I would like to use the R package plyr to run a pairwise t test on a really large data frame, but I'm not sure how to do it. I recently learned how to do correlations using plyr, and I really like how you can specify which groups you want to compare and then plyr breaks down the data for you. For example, you could have plyr calculate the correlation between sepal length and sepal width for each species of iris in the iris dataset like this:
Correlations <- ddply(iris, "Species", function(x) cor(x$Sepal.Length, x$Sepal.Width))
I could break the data frame down myself by specifying that the data for the setosa species of iris are in rows 1:50 and so on, but plyr would be less likely than me to mess up and accidentally say rows 1:51, for example.
※
- **Work task A**:
According to the text on plyr, which rows of the data frame hold the data for the setosa species of iris?
- **Work task B**:
List every column name of the iris dataset that appears in the line of code starting with "Correlations <- ddply" in the text on plyr.

- **Source material**:
※
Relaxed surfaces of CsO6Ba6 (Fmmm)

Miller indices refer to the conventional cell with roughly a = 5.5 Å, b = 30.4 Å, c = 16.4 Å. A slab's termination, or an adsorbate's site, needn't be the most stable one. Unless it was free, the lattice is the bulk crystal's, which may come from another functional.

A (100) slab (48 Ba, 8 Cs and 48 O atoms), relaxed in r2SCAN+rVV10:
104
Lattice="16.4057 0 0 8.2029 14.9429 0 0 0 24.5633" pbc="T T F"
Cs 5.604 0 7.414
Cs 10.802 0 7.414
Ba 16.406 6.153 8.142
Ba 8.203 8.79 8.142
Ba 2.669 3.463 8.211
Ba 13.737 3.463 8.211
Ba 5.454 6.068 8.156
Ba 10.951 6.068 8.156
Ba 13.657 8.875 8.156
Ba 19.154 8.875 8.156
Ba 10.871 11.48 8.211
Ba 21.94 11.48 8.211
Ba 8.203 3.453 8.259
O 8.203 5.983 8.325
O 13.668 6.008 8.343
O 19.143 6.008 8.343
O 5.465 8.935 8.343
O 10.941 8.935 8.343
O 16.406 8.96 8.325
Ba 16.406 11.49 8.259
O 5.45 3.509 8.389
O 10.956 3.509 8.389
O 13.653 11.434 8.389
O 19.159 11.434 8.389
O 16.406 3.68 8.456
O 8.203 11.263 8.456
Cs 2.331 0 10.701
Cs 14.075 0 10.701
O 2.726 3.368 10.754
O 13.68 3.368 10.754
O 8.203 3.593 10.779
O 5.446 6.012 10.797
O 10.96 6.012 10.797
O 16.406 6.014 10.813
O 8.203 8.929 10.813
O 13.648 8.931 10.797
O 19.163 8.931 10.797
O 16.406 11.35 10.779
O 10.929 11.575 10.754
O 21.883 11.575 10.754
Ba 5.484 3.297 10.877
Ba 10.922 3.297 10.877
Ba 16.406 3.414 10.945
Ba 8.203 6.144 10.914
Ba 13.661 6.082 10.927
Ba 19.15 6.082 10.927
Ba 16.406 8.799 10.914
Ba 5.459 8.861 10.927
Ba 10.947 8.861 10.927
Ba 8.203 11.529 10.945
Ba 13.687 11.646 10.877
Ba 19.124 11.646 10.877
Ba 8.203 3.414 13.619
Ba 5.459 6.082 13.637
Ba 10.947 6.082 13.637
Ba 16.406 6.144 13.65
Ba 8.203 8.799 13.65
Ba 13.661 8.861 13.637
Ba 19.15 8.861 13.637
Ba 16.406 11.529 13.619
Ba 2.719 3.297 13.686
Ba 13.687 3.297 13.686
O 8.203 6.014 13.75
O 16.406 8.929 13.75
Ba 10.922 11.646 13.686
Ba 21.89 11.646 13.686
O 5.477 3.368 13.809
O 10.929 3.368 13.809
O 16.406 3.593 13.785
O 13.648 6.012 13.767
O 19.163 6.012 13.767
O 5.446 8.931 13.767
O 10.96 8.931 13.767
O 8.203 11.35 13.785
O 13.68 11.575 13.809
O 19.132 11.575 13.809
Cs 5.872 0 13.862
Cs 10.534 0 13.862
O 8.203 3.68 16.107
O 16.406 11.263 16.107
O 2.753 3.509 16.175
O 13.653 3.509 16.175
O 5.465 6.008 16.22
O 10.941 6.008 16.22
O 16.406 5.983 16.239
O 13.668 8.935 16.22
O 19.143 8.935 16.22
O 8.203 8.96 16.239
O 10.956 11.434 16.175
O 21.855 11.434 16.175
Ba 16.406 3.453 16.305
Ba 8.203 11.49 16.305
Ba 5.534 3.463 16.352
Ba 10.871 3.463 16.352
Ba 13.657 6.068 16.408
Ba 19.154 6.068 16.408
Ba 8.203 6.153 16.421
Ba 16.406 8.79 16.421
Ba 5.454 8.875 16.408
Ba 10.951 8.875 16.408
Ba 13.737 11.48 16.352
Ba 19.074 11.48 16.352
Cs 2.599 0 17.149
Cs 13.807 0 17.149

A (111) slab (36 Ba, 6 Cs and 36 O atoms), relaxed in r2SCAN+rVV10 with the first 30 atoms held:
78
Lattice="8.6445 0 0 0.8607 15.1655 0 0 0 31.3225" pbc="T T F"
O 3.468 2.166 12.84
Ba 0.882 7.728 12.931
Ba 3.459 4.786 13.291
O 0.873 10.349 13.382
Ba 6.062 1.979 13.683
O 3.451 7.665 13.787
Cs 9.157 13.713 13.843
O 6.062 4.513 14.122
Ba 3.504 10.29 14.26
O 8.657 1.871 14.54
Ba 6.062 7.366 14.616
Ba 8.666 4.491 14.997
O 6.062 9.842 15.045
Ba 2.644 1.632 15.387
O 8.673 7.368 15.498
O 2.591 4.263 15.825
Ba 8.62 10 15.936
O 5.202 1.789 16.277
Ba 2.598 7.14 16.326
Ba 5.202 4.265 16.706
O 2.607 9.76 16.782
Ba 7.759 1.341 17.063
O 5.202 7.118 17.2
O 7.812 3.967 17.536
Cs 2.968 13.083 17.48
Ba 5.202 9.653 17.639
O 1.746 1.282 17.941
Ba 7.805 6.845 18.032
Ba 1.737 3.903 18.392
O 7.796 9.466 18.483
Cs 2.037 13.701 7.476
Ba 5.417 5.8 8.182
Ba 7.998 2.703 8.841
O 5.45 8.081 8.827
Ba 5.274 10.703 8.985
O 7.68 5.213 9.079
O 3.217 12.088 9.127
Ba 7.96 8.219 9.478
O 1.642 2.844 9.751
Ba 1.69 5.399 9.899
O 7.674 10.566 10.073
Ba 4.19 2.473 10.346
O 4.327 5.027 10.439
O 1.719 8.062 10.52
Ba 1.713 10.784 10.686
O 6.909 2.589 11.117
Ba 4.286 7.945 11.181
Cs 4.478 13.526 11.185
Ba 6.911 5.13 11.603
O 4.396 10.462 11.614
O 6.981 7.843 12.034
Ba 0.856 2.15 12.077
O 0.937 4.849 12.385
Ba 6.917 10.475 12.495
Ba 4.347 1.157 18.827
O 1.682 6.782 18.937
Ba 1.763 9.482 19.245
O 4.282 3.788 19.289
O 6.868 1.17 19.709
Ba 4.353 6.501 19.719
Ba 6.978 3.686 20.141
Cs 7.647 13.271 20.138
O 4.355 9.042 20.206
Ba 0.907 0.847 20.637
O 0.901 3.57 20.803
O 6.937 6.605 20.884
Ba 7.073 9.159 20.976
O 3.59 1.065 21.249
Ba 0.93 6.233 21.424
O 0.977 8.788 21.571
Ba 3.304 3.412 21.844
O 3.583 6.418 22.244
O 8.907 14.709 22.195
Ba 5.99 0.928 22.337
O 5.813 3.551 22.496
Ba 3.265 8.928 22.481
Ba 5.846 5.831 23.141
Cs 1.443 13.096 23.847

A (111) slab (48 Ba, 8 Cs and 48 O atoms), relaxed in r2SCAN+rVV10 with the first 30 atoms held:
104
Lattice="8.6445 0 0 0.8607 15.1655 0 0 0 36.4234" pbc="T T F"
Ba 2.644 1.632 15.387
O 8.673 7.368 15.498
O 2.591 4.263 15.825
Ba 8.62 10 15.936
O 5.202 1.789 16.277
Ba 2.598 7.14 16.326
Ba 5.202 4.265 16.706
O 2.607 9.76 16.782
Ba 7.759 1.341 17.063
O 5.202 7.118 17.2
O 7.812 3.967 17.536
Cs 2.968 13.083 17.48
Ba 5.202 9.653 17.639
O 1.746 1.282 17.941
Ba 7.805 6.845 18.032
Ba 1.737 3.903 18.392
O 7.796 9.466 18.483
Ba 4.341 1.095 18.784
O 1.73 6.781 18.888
※
- **Answer area A**:
Rows 1:50.

- **Answer area B**:
Species, Sepal.Length, Sepal.Width